Gray: Can you tell me about Ramón Casiano?
Casiano: Well, the uncle I just mentioned—Ramón—passed away when I was a couple years into grad school. He was basically my godfather. We were close. He used to joke that he was my real dad, because we looked so much alike. As I was mourning him, I was doing research on my family and learned I was related to another Ramón Casiano—a teenager who was murdered in Laredo in the ‘30s. My family never talked about it, but my uncle Ramón may have been named after him.
Gray: Drive-By Truckers wrote a song about him, right?

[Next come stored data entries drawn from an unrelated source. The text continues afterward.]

Relaxed structures from a DFT study of interstitial H near the interface of pseudomorphic Al0.5Ga0.5N on GaN(0001)

They can include metastable forms and reference structures, such as a clean host or a free molecule. Learned potentials proposed many of the starting structures, and made any amorphous part.

A periodic cell (Al40Ga120HN160, net moment 1 μB), relaxed in HSE06:
321
Lattice="12.7344 0 0 0 11.0283 0 0 0 25.6158" pbc="T T T"
N 0 1.841 0.722
N 3.18 1.839 0.677
N 6.367 1.841 0.722
N 9.547 1.839 0.677
N 1.588 4.596 0.677
N 4.776 4.598 0.722
N 7.955 4.596 0.677
N 11.143 4.598 0.722
N 3.184 7.355 0.722
N 6.364 7.353 0.678
N 9.551 7.355 0.722
N 12.731 7.353 0.677
N 1.592 10.112 0.722
N 4.772 10.11 0.677
N 7.959 10.112 0.722
N 11.139 10.11 0.677
Ga 1.595 0.924 1.343
Ga 4.769 0.918 1.33
Ga 7.962 0.924 1.344
Ga 11.136 0.918 1.33
Ga 0.003 3.681 1.343
Ga 3.177 3.675 1.33
Ga 6.37 3.681 1.344
Ga 9.544 3.675 1.33
Ga 1.585 6.432 1.33
Ga 4.779 6.438 1.343
Ga 7.952 6.432 1.33
Ga 11.146 6.438 1.343
Ga 3.187 9.195 1.343
Ga 6.36 9.189 1.33
Ga 9.554 9.195 1.343
Ga 12.727 9.189 1.33
N 1.592 0.922 3.299
N 4.771 0.92 3.291
N 7.959 0.922 3.299
N 11.139 0.92 3.291
N 0 3.679 3.299
N 3.18 3.677 3.291
N 6.367 3.679 3.299
N 9.547 3.677 3.291
N 1.588 6.434 3.291
N 4.775 6.436 3.299
N 7.955 6.434 3.291
N 11.142 6.436 3.299
N 3.184 9.193 3.299
N 6.363 9.191 3.291
N 9.55 9.193 3.299
N 12.73 9.191 3.29
Ga 3.183 1.84 3.929
Ga 6.364 1.839 3.927
Ga 9.55 1.84 3.929
Ga 12.731 1.839 3.926
Ga 1.591 4.597 3.929
Ga 4.772 4.596 3.926
Ga 7.958 4.597 3.929
Ga 11.139 4.596 3.926
Ga -0.001 7.354 3.929
Ga 3.181 7.353 3.926
Ga 6.366 7.354 3.929
Ga 9.548 7.353 3.926
Ga 1.589 10.11 3.926
Ga 4.774 10.112 3.93
Ga 7.956 10.111 3.926
Ga 11.141 10.111 3.929
N 3.182 1.84 5.887
N 6.364 1.839 5.886
N 9.549 1.839 5.887
N 12.732 1.839 5.885
N 1.59 4.596 5.887
N 4.773 4.596 5.885
N 7.957 4.596 5.887
N 11.14 4.596 5.885
N 3.181 7.354 5.885
N 6.365 7.354 5.887
N 9.548 7.354 5.885
N 12.732 7.354 5.887
N 1.589 10.111 5.885
N 4.774 10.111 5.887
N 7.956 10.111 5.886
N 11.14 10.111 5.886
Ga 1.589 0.92 6.519
Ga 4.773 0.921 6.521
Ga 7.956 0.92 6.52
Ga 11.14 0.92 6.519
Ga 3.182 3.677 6.519
Ga 6.364 3.677 6.52
Ga 9.548 3.677 6.519
Ga 12.731 3.677 6.518
Ga 1.59 6.435 6.518
Ga 4.773 6.434 6.519
Ga 7.957 6.435 6.519
Ga 11.139 6.434 6.518
Ga 3.181 9.192 6.519
Ga 6.365 9.192 6.52
Ga 9.548 9.192 6.519
Ga 12.732 9.192 6.519
N 1.59 0.919 8.479
N 4.773 0.921 8.478
N 7.955 0.92 8.48
N 11.139 0.919 8.476
N 3.182 3.677 8.476
N 6.364 3.677 8.48
N 9.547 3.677 8.476
N 12.731 3.676 8.478
N 1.59 6.435 8.476
N 4.774 6.434 8.478
N 7.955 6.434 8.476
N 11.139 6.434 8.478
N 3.181 9.193 8.478
N 6.365 9.192 8.477
N 9.547 9.192 8.478
N 12.732 9.192 8.476
Ga 3.182 1.84 9.111
Ga 6.363 1.839 9.114
Ga 9.549 1.84 9.111
Ga 12.73 1.836 9.11
Ga 1.591 4.596 9.107
Ga 4.771 4.596 9.114
Ga 7.957 4.597 9.111
Ga 11.138 4.595 9.11
Ga 3.182 7.354 9.108
Ga 6.366 7.354 9.11
Ga 9.545 7.354 9.109
Ga 12.733 7.355 9.107
Ga 1.588 10.109 9.113
Ga 4.774 10.112 9.111
Ga 7.955 10.11 9.113
Ga 11.141 10.11 9.111
N 3.182 1.841 11.069
N 6.362 1.839 11.074
N 9.55 1.84 11.068
N 12.729 1.832 11.068
N 1.591 4.597 11.063
N 4.769 4.595 11.075
N 7.958 4.598 11.068
N 11.136 4.594 11.069
N -0.001 7.354 11.062
N 3.184 7.355 11.066
N 6.367 7.355 11.067
N 9.541 7.354 11.067
N 1.586 10.107 11.074
N 4.776 10.114 11.068
N 7.953 10.11 11.074
N 11.142 10.109 11.068
Ga 1.591 0.919 11.7
Ga 4.77 0.92 11.712
Ga 7.957 0.922 11.7
Ga 11.137 0.917 11.71
Ga 3.176 3.677 11.714
Ga 6.365 3.679 11.701
Ga 9.546 3.676 11.71
Ga 12.733 3.673 11.688
Ga 1.592 6.436 11.696
Ga 4.775 6.436 11.699
Ga 7.953 6.433 11.71
Ga 11.138 6.437 11.688
Ga 3.184 9.193 11.699
Ga 6.362 9.191 11.711
Ga 9.549 9.193 11.7
Ga 12.729 9.187 11.714
N 0.026 3.672 13.636
N 11.151 6.461 13.636
N 1.621 0.933 13.656
N 4.742 0.906 13.68
N 7.986 0.939 13.656
N 11.108 0.897 13.679
N 3.144 3.663 13.682
N 6.393 3.696 13.656
N 9.516 3.659 13.679
N 1.585 6.432 13.655
N 7.923 6.417 13.678
N 4.808 6.452 13.655
N 3.216 9.213 13.655
N 6.335 9.175 13.679
N 9.576 9.211 13.655
N 12.702 9.166 13.682
Ga -0.001 1.832 14.271
Al 3.178 1.841 14.26
Ga 6.367 1.843 14.274
Al 9.547 1.838 14.26
Al 1.573 4.605 14.26
Ga 4.772 4.598 14.273
Al 7.954 4.596 14.26
Ga 11.145 4.599 14.266
Al 12.732 7.334 14.26
Ga 3.194 7.361 14.27
Al 6.364 7.354 14.26
Ga 9.544 7.358 14.271
Ga 1.591 10.107 14.273
Al 4.773 10.113 14.26
Ga 7.958 10.114 14.274
Al 11.139 10.105 14.26
H 0.033 5.536 15.135
N 3.152 1.819 16.158
N 9.514 1.818 16.157
N 0.027 1.856 16.232
N 6.394 1.856 16.234
N 1.574 4.571 16.177
N 4.806 4.614 16.233
N 7.922 4.578 16.157
N 11.154 4.604 16.247
N 6.334 7.335 16.158
N 3.214 7.372 16.232
N 9.577 7.371 16.232
N 12.702 7.353 16.177
N 1.621 10.131 16.234
N 4.743 10.092 16.158
N 7.985 10.127 16.233
N 11.107 10.095 16.159
Al 1.597 0.926 16.797
Ga 4.766 0.913 16.802
Al 7.961 0.922 16.797
Ga 11.129 0.918 16.802
Al 0.003 3.675 16.805
Ga 3.188 3.665 16.809
Al 6.371 3.681 16.797
Ga 9.527 3.665 16.807
Ga 1.591 6.436 16.814
Al 4.781 6.438 16.797
Ga 7.948 6.429 16.801
Al 11.14 6.44 16.805
Al 3.188 9.197 16.797
Ga 6.357 9.186 16.801
Al 9.554 9.196 16.797
Ga 12.724 9.205 16.809
N 1.625 0.942 18.693
N 7.991 0.94 18.692
N 0.032 3.697 18.697
N 6.4 3.697 18.693
N 4.808 6.455 18.693
N 11.174 6.455 18.697
N 3.216 9.212 18.693
N 9.583 9.212 18.693
N 4.743 0.902 18.762
N 11.109 0.903 18.762
N 3.154 3.658 18.767
N 9.514 3.658 18.766
N 1.561 6.418 18.768
N 7.926 6.416 18.762
N 6.334 9.173 18.761
N 12.701 9.178 18.767
Ga 0.007 1.843 19.333
Al 3.178 1.835 19.333
Ga 6.374 1.845 19.331
Al 9.542 1.835 19.332
Al 1.586 4.593 19.332
Ga 4.784 4.603 19.334
Al 7.95 4.594 19.332
Ga 11.147 4.601 19.332
Ga 3.193 7.361 19.335
Al 6.36 7.351 19.33
Ga 9.556 7.36 19.333
Al 12.727 7.353 19.332
Ga 1.601 10.118 19.334
Al 4.769 10.108 19.331
Ga 7.965 10.116 19.331
Al 11.134 10.109 19.333
N 3.147 1.819 21.225
N 9.514 1.819 21.224
N 1.556 4.577 21.224
N 7.922 4.577 21.224
N 6.331 7.334 21.223
N 12.698 7.334 21.224
N 4.739 10.091 21.223
N 11.105 10.091 21.225
N 0.029 1.857 21.294
N 6.396 1.858 21.293
N 4.805 4.615 21.294
N 11.171 4.614 21.293
N 3.213 7.372 21.294
N 9.579 7.372 21.294
N 1.622 10.129 21.294
N 7.988 10.129 21.292
Al 1.596 0.924 21.864
Ga 4.764 0.915 21.861
Al 7.962 0.924 21.863
Ga 11.131 0.915 21.862
Al 0.004 3.681 21.862
Ga 3.172 3.672 21.861
Al 6.371 3.681 21.863
Ga 9.539 3.672 21.861
Ga 1.58 6.429 21.861
Al 4.78 6.438 21.864
Ga 7.947 6.429 21.862
Al 11.146 6.438 21.862
Al 3.188 9.196 21.863
Ga 6.356 9.186 21.861
Al 9.554 9.195 21.863
Ga 12.723 9.187 21.861
N 1.625 0.942 23.758
N 4.74 0.901 23.82
N 7.992 0.941 23.757
N 11.107 0.902 23.82
N 0.034 3.699 23.757
N 3.148 3.658 23.82
N 6.401 3.698 23.758
N 9.515 3.658 23.819
N 1.557 6.416 23.819
N 7.923 6.416 23.82
N 4.809 6.456 23.758
N 11.176 6.456 23.757
N 3.217 9.213 23.758
N 6.332 9.172 23.819
N 9.584 9.213 23.758
N 12.699 9.173 23.819
Ga 0.004 1.843 24.386
Al 3.179 1.838 24.395
Ga 6.371 1.843 24.386
Al 9.545 1.838 24.395
Al 1.587 4.595 24.394
Ga 4.779 4.6 24.386
Al 7.954 4.595 24.395
Ga 11.146 4.6 24.386
Ga 3.188 7.357 24.386
Al 6.362 7.352 24.395
Ga 9.555 7.357 24.386
Al 12.729 7.352 24.394
Ga 1.596 10.114 24.386
Al 4.771 10.109 24.395
Ga 7.963 10.114 24.386
Al 11.137 10.109 24.395

A periodic cell (Al40Ga120HN160, charge -1), relaxed in HSE06:
321
Lattice="12.7344 0 0 0 11.0283 0 0 0 25.6158" pbc="T T T"
N 0 1.841 0.721
N 3.181 1.839 0.676
N 6.368 1.841 0.722
N 9.547 1.839 0.677
N 1.588 4.596 0.675
N 4.776 4.598 0.721
N 7.955 4.596 0.677
N 11.143 4.598 0.72
N 3.184 7.355 0.721
N 6.364 7.353 0.677
N 9.551 7.355 0.721
N 12.731 7.353 0.675
N 1.593 10.112 0.721
N 4.772 10.11 0.677
N 7.959 10.113 0.722
N 11.139 10.11 0.676
Ga 1.595 0.924 1.341
Ga 4.769 0.918 1.33
Ga 7.962 0.924 1.343
Ga 11.136 0.918 1.328
Ga 0.003 3.681 1.341
Ga 3.177 3.675 1.328
Ga 6.37 3.681 1.343
Ga 9.544 3.675 1.328
Ga 1.585 6.432 1.327
Ga 4.779 6.438 1.342
Ga 7.953 6.432 1.329
Ga 11.146 6.438 1.341
Ga 3.187 9.195 1.342
Ga 6.361 9.19 1.33
Ga 9.554 9.195 1.342
Ga 12.728 9.189 1.327
N 1.592 0.922 3.296
N 4.772 0.92 3.289
N 7.958 0.922 3.298
N 11.138 0.92 3.288
N 0 3.679 3.296
N 3.18 3.676 3.288
N 6.367 3.678 3.297
N 9.546 3.676 3.288
N 1.588 6.434 3.287
N 4.776 6.436 3.296
N 7.955 6.434 3.288
N 11.142 6.436 3.295
N 3.184 9.194 3.296
N 6.363 9.191 3.289
N 9.55 9.193 3.296
N 12.73 9.191 3.286
Ga 3.183 1.84 3.93
Ga 6.364 1.84 3.929
Ga 9.55 1.84 3.93
Ga 12.731 1.838 3.926
Ga 1.591 4.597 3.928
Ga 4.773 4.596 3.926
Ga 7.957 4.597 3.93
Ga 11.139 4.596 3.925
Ga -0.001 7.355 3.928
Ga 3.181 7.354 3.926
Ga 6.366 7.355 3.93
Ga 9.547 7.354 3.926
Ga 1.589 10.111 3.925
Ga 4.775 10.113 3.931
Ga 7.956 10.111 3.928
Ga 11.142 10.111 3.928
N 3.182 1.839 5.884
N 6.364 1.84 5.886
N 9.548 1.839 5.884
N 12.732 1.837 5.882
N 1.591 4.596 5.882
N 4.774 4.595 5.882
N 7.956 4.596 5.884
N 11.139 4.595 5.88
N 3.183 7.355 5.881
N 6.366 7.355 5.884
N 9.547 7.354 5.882
N 12.732 7.354 5.881
N 1.589 10.111 5.879
N 4.775 10.113 5.885
N 7.956 10.112 5.884
N 11.14 10.111 5.881
Ga 1.591 0.919 6.523
Ga 4.773 0.923 6.527
Ga 7.956 0.922 6.526
Ga 11.139 0.919 6.523
Ga 3.182 3.677 6.522
Ga 6.364 3.678 6.527
Ga 9.547 3.677 6.522
Ga 12.731 3.676 6.519
Ga 1.59 6.435 6.518
Ga 4.774 6.433 6.52
Ga 7.956 6.434 6.521
Ga 11.139 6.434 6.518
Ga 3.181 9.194 6.52
Ga 6.365 9.193 6.524
Ga 9.548 9.193 6.521
Ga 12.733 9.193 6.52
N 1.593 0.916 8.476
N 4.772 0.924 8.48
N 7.955 0.923 8.482
N 11.136 0.916 8.474
N 3.183 3.676 8.472
N 6.363 3.679 8.483
N 9.545 3.675 8.473
N 12.731 3.673 8.471
N 1.592 6.436 8.467
N 4.777 6.431 8.473
N 7.954 6.432 8.472
N 11.137 6.434 8.47
N 3.182 9.197 8.473
N 6.365 9.193 8.477
N 9.547 9.195 8.474
N 12.732 9.193 8.47
Ga 3.179 1.843 9.124
Ga 6.363 1.841 9.124
Ga 9.551 1.841 9.122
Ga 12.73 1.831 9.11
Ga 1.59 4.596 9.108
Ga 4.768 4.595 9.126
Ga 7.959 4.596 9.121
Ga 11.137 4.594 9.111
Ga -0.001 7.354 9.107
Ga 3.187 7.357 9.104
Ga 6.366 7.354 9.115
Ga 9.543 7.355 9.107
Ga 1.586 10.107 9.124
Ga 4.774 10.115 9.118
Ga 7.956 10.112 9.121
Ga 11.143 10.107 9.121
N 1.587 4.598 11.05
N 0 7.349 11.049
N 3.199 7.364 11.046
N 3.177 1.846 11.077
N 6.362 1.843 11.079
N 9.554 1.842 11.074
N 12.728 1.816 11.054
N 4.762 4.594 11.081
N 7.96 4.597 11.074
N 11.136 4.592 11.057
N 6.368 7.359 11.067
N 9.531 7.359 11.052
N 1.583 10.099 11.078
N 4.777 10.121 11.07
N 7.953 10.115 11.076
N 11.146 10.1 11.073
Ga 1.588 0.912 11.711
Ga 4.766 0.928 11.723
Ga 7.96 0.928 11.711
Ga 11.14 0.908 11.72
Ga 3.157 3.687 11.747
Ga 6.363 3.684 11.714
Ga 9.557 3.681 11.739
Ga 12.732 3.661 11.682
Ga 1.606 6.443 11.687
Ga 4.776 6.438 11.705
Ga 7.954 6.435 11.717
Ga 11.13 6.44 11.681
Ga 3.186 9.194 11.706
Ga 6.362 9.194 11.718
Ga 9.549 9.191 11.706
Ga 12.73 9.164 11.746
N 0.02 3.608 13.598
N 1.655 6.47 13.605
N 11.097 6.484 13.597
N 1.623 0.911 13.663
N 4.74 0.92 13.688
N 7.986 0.948 13.663
N 11.104 0.875 13.684
N 3.107 3.683 13.706
N 6.389 3.704 13.665
N 9.533 3.667 13.696
N 7.914 6.418 13.681
N 4.823 6.455 13.656
N 12.701 9.119 13.705
N 3.228 9.226 13.656
N 6.335 9.182 13.685
N 9.566 9.217 13.659
Al 9.557 1.848 14.265
Ga 12.733 1.813 14.266
Al 3.161 1.857 14.267
Ga 6.366 1.853 14.279
Ga 4.747 4.599 14.277
Al 7.966 4.595 14.264
Ga 11.233 4.647 14.302
Al 1.456 4.68 14.309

Casiano: Yeah! [“Ramon Casiano.”] He was murdered by a guy named Harlon Carter, who went on to become executive vice president for the NRA. He opened the floodgates for gun rights during the Reagan era. He’s a big reason people feel so strongly about their “right” to own semi-automatic weapons—why it became a political issue. He joined the border patrol after killing Ramón. A white man with power, controlling brown bodies. It’s a disgusting history I’m attached to that I didn’t know about. It reminded me about the importance to keep family records alive.
Gray: What can you say about the painting, “Ramón”?
Casiano: It’s a portrait of my uncle at 15, the same age as the other Ramón when he was killed. His face is adorned with this luminous dot pattern, to kind of represent the glow of his brown skin. The pattern-work also relates to the depiction of mythical Albrejes, these Mexican zoomorphic sculptures. But, yeah—the painting commemorates the life of my uncle, and the murdered fifteen-year-old kid who shared his name.
Gray: What about “Hamptons”?
Casiano: That one is kind of a fantasy vignette, portraying my grandparents as these bobble-head caricatures. I placed them in the Hamptons, a place totally foreign to them and other working-class families, in these leisure workout jumpsuits—radiating from this kind of golden space of unattainable comfort and certainty. Their oversized faces are held back by a rope netting to visualize the baggage that comes from a life of code-switching between these different worlds.
Now I’m in this new setting, and I want to represent those family members who’ve helped me along the way. It’s like a tribute. And there’s that radical political notion, like I said before, of bringing brown bodies into white spaces. Pulling up a seat at the table. It’s time.